Sat Dec 3rd, 2011 on     Insurance Claims,    

Most Florida homeowners are probably more familiar than they want to be with shopping for insurance. Indeed, in this state, a homeowner may just be grateful that he has a choice. It’s a safe bet that the choice comes down to price, too — premium and deductible, especially in a tight market, tend to outweigh the fine print of the insurance policy. It’s just the standard stuff you find in homeowner policies, right?

A researcher has found that there can be important differences in policies from company to company. And it seems the differences are less favorable to consumers.

At one time, insurance companies used standard policy forms that had been drafted by an insurance industry group, the Insurance Services Office. All that “standard stuff” was standard because of ISO. Insurers have moved away from that standard language, though, and the tweaks and “fine tuning” can mean an apparently straightforward claim will be denied.

With an insurance policy, the devil is absolutely in the details. Most policyholders don’t get past the declarations, or “dec,” page — the page that summarizes coverage limits, deductibles and premiums. Digging in to the individual terms, though, can turn up language about the policyholder’s negligence and aggregate versus per-item coverage.

For example, a homeowner policy will generally cover a “sudden electrical current.” What the researcher discovered was that one policy provided up to $1,000 in coverage per item damaged by the spike, while another provided up to $1,000 for all items damaged by the spike. If you have damage to a computer, a television and an audio system, you could be looking at replacing just your computer instead of all three. And, of course, if your insurance doesn’t cover it, you’ll be paying out of pocket.

____

**EXERCISE**
Answer these questions from the text on homeowner insurance policies.
(a) Which industry group drafted the standard policy forms that insurance companies once used?
(b) What three things does the declarations page summarize?
(c) For damage from a "sudden electrical current," how much coverage did the first policy the researcher found provide?

**RECORDED DATA**
____

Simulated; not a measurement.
{"formula": "In3Te3Se", "space_group": "R-3m", "property": "random alloy", "of": {"alloy": "In3(Te1-xSex)4", "x": 0.25}, "method": {"name": "r²SCAN+rVV10 on a special quasirandom cell of 56 atoms, at 0 K and without the entropy of mixing", "program": "The DFT code, and icet 4.0 for the arrangement", "known_error": "We have no test on such alloys, and in our tests on eight alloys of two metals, the mixing energy missed the measured or fitted one by 17 meV per atom on average, and by 48 in Cu–Au."}, "notes": ["Neither end member was found to have moments, and the cell was calculated without spin.", "The distances are means over each shared site's 3 or 6 nearest atoms.", "Se is spread evenly over 2 kinds of site, though real atoms may prefer one.", "The formation energy is relative to fcc In, trigonal Se and trigonal Te."], "values": {"mixing_energy_meV_per_atom": 9.2, "interaction_parameter_eV_per_shared_site": 0.086, "formation_energy_eV_per_atom": -0.458, "density_g_per_cm3": 6.45, "volume_Å3_per_atom": 29.67, "volume_above_vegards_law_percent": 0.7, "mean_nearest_neighbour_distances_Å": {"In–Te": 3.02, "In–Se": 2.91}}, "structure": {"cell": {"a": 4.21, "c": 40.601}, "sites": [["In", "3a", 0, 0, 0], ["In", "6c", 0, 0, 0.4259], [{"Te": 0.75, "Se": 0.25}, "6c", 0, 0, 0.1274], [{"Te": 0.75, "Se": 0.25}, "6c", 0, 0, 0.291]], "relaxed_in": "r²SCAN+rVV10", "starting_structure": "one between the relaxed In3Te4 and In3Se4, both begun in the structure of In3Te4, which is a calculated one from the Materials Project"}, "ground_state": {"method": "r²SCAN+rVV10", "program": "dft", "energy_above_hull_meV_per_atom": 30}, "notes_on_the_results": {"notes": ["Among measured and predicted phases the hull is of In7Te10 (R32), InSe (R3m) and In2Se3 (I4_1/amd), and lies 21 meV per atom below the end members in this structure, from which the mixing energy is taken.", "The mixing energy takes the end members on the cell's own k-points, and would be 9.0 meV per atom with them on their usual meshes. In our tests on small cells of metals, the k-points left errors of up to 4 meV per atom in the mixing energy.", "The structure is the supercell's average, in In3Te4's symmetry, and the atoms lie up to 0.24 Å from its sites. A learned potential took the relaxation's first steps, and DFT finished it."]}, "run_times": {"this_property": ["r²SCAN+rVV10 single point, 3 runs (7 atoms): from 6 s (169 k-points, spin-polarised, light settings) to 9 s (49 k-points, spin-polarised) on 4 vCPUs (Intel Xeon), summing to 22 s.", "r²SCAN+rVV10 relaxation, 2 runs (7 atoms): 24 s (432 k-points, 6 steps) and 29 s (196 k-points, 7 steps) on 4 vCPUs (Intel Xeon).", "r²SCAN+rVV10 single point with band energies (7 atoms, 256 k-points, bands at 111 k-points): 19 s on 4 vCPUs (Intel Xeon 6975P-C).", "r²SCAN+rVV10 single point with density of states (7 atoms, 100 k-points, 800-point k-mesh for the density of states): 12 s on 4 vCPUs (Intel Xeon 6975P-C).", "r²SCAN+rVV10+SOC single point with density of states (7 atoms, 100 k-points, 800-point k-mesh for the density of states): 3 s on one H100 GPU.", "The learned potential PET-MAD, first guess at the structure, which DFT may not use (7 atoms): 12 s on 4 vCPUs (Intel Xeon).", "r²SCAN+rVV10 single point, 3 runs (7 atoms): from 7 s (196 k-points, light settings) to 10 s (196 k-points, spin-polarised, light settings) on 4 vCPUs (AMD EPYC), summing to 27 s.", "r²SCAN+rVV10 single point, 3 runs: from 23 s (7 atoms, 576 k-points) to 3.6 min (56 atoms, 72 k-points) on 16 vCPUs (AMD EPYC), summing to 4.4 min.", "r²SCAN+rVV10 relaxation, 3 runs: from 10 s (7 atoms, 256 k-points, 6 steps) to 3.5 min (56 atoms, 32 k-points, 4 steps) on 16 vCPUs (AMD EPYC), summing to 3.9 min.", "r²SCAN+rVV10 single point with band energies (7 atoms, 256 k-points, bands at 140 k-points): 8 s on 16 vCPUs (AMD EPYC).", "The learned potential PET-MAD, relaxations of the shaken end members, with the choice of their supercell (56 atoms): 56 s on 4 vCPUs (Intel Xeon).", "icet and the learned potential PET-MAD, search for a special quasirandom structure, and its relaxation to start DFT from (56 atoms): 85 s on 4 vCPUs (Intel Xeon).", "r²SCAN+rVV10 relaxation, unconverged (56 atoms, 32 k-points, 6 steps): 6.2 min on 16 vCPUs (AMD EPYC).", "Together these used 4.2 vCPU-hours and 3 s of an H100.", "Of these, the runs added for a random alloy's supercell (methods run: r²SCAN+rVV10, a learned potential) used 4.2 vCPU-hours.", "A calculation may also rest on runs that weren't added for it.", "Its runs, timed or not, include those on its pure end members."]}}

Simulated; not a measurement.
{"formula": "ZnS2O7", "space_group": "P-1", "property": "orbital make-up of the electronic states", "method": {"name": "r²SCAN, with Löwdin's projections of the states", "program": "our DFT code", "known_error": "In our tests on 61 crystals, our DFT code and VASP agreed within 0.05 eV on a centre and 1 point on a share nine times in ten, but another choice of orbitals often changes a share by 10 to 60% of itself, and typically moves a centre by 0.1 eV, or by 0.3 for an early metal's d and 0.7 for a metal's p."}, "notes": ["Our DFT code projects the states on free atoms' orbitals, made orthogonal by Löwdin's method, and our own script averages over energy, so counts and shares are approximate.", "A shell's centre is the mean energy of the middle 80% of its filled states, over all its element's atoms, and its marks are the means around their 10% and 90% points. Its count includes its share of the bonds, so a formally empty shell has one too.", "In our tests against measurement (in arXiv:1505.05245 and arXiv:2007.11150), r²SCAN put the d states of Zn and Cd 1.6 to 3.2 eV too high.", "Energies are from the valence-band top, and states are counted down to −12 eV, or −17 for Zn 3d. A shell may have gaps between its marks, so its centre is a mean and needn't be a level. Weight in a distant band can pull a mark far out, and the centre too.", "The shares of the highest filled and the lowest empty state are means over any states that are degenerate with them. Those within 0.3 eV can differ, since a flatter band nearby can outweigh that state.", "The remaining notes are on the crystal's structure and ground state.", "The gap in r²SCAN is typically 20 to 30% too narrow, by our tests."], "caution": "Some of these results are doubtful; see the notes after them.", "structure": {"cell": {"a": 4.872, "b": 7.019, "c": 8.162, "alpha": 93.37, "beta": 94.23, "gamma": 107.41}, "sites": [["Zn", "1a", 0, 0, 0], ["Zn", "1h", 0.5, 0.5, 0.5], ["S", "2i", 0.0259, 0.6528, 0.2732], ["S", "2i", 0.3626, 0.7445, 0.8147], ["O", "2i", 0.0977, 0.8241, 0.1778], ["O", "2i", 0.1425, 0.8444, 0.8191], ["O", "2i", 0.1228, 0.3228, 0.5833], ["O", "2i", 0.2654, 0.5736, 0.3048], ["O", "2i", 0.2092, 0.5135, 0.8567], ["O", "2i", 0.4131, 0.1934, 0.0498], ["O", "2i", 0.4609, 0.7342, 0.6521]], "relaxed_in": "r²SCAN", "starting_structure": "a guess, made by putting other elements into another crystal's structure, and relaxing or resizing it with learned potentials"}, "values": {"filled_shells": {"Zn 3d": {"electrons_per_atom": 10.0, "centre_eV": -3.59, "lower_mark_eV": -5.2, "upper_mark_eV": -1.8}, "S 3p": {"electrons_per_atom": 1.3, "centre_eV": -6.46, "lower_mark_eV": -10.7, "upper_mark_eV": -2.9}, "O 2p": {"electrons_per_atom": 4.9, "centre_eV": -3.1, "lower_mark_eV": -7.4, "upper_mark_eV": -0.5}}, "shares_within_0.3_eV_of_the_valence_band_top_percent": {"O 2p": 93, "Zn 3d": 6, "the rest": 1}, "shares_within_0.3_eV_of_the_conduction_band_bottom_percent": {"O 2p": 12, "S 3p": 1, "the rest": 87}, "shares_of_the_highest_filled_state_percent": {"O 2p": 93, "Zn 3d": 6, "the rest": 1}, "shares_of_the_lowest_empty_state_percent": {"O 2p": 11, "S 3p": 1, "the rest": 89}}, "ground_state": {"method": "r²SCAN", "program": "our DFT code", "energy_above_hull_meV_per_atom": 0, "magnetic_order": "none"}, "notes_on_the_results": {"notes": ["What a shell has below the lowest energy that is counted, as in the 2s bands of N, O and F, is left out, so its count can be short. That limit may run through a band here, so the marks and centres of S 3p may depend on it.", "The rest of the states lies in shells that aren't named, such as most elements' outer s, or in no orbital, as between the atoms. At the conduction-band bottom it is so large that the named shells are a poor description. Most metals' empty p shells aren't projected on, so their neighbours' counts and shares take in part of that weight."]}, "run_times": {"this_property": ["Our DFT code, r²SCAN single point with density of states (20 atoms, 72 k-points, 756-point k-mesh for the density of states): 41 s on 16 vCPUs (AMD EPYC)."]}}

____

**ANSWER FOR THIS EXERCISE**
(a) The Insurance Services Office (ISO).
(b) Coverage limits, deductibles and premiums.
(c) Up to $1,000 per item damaged by the spike.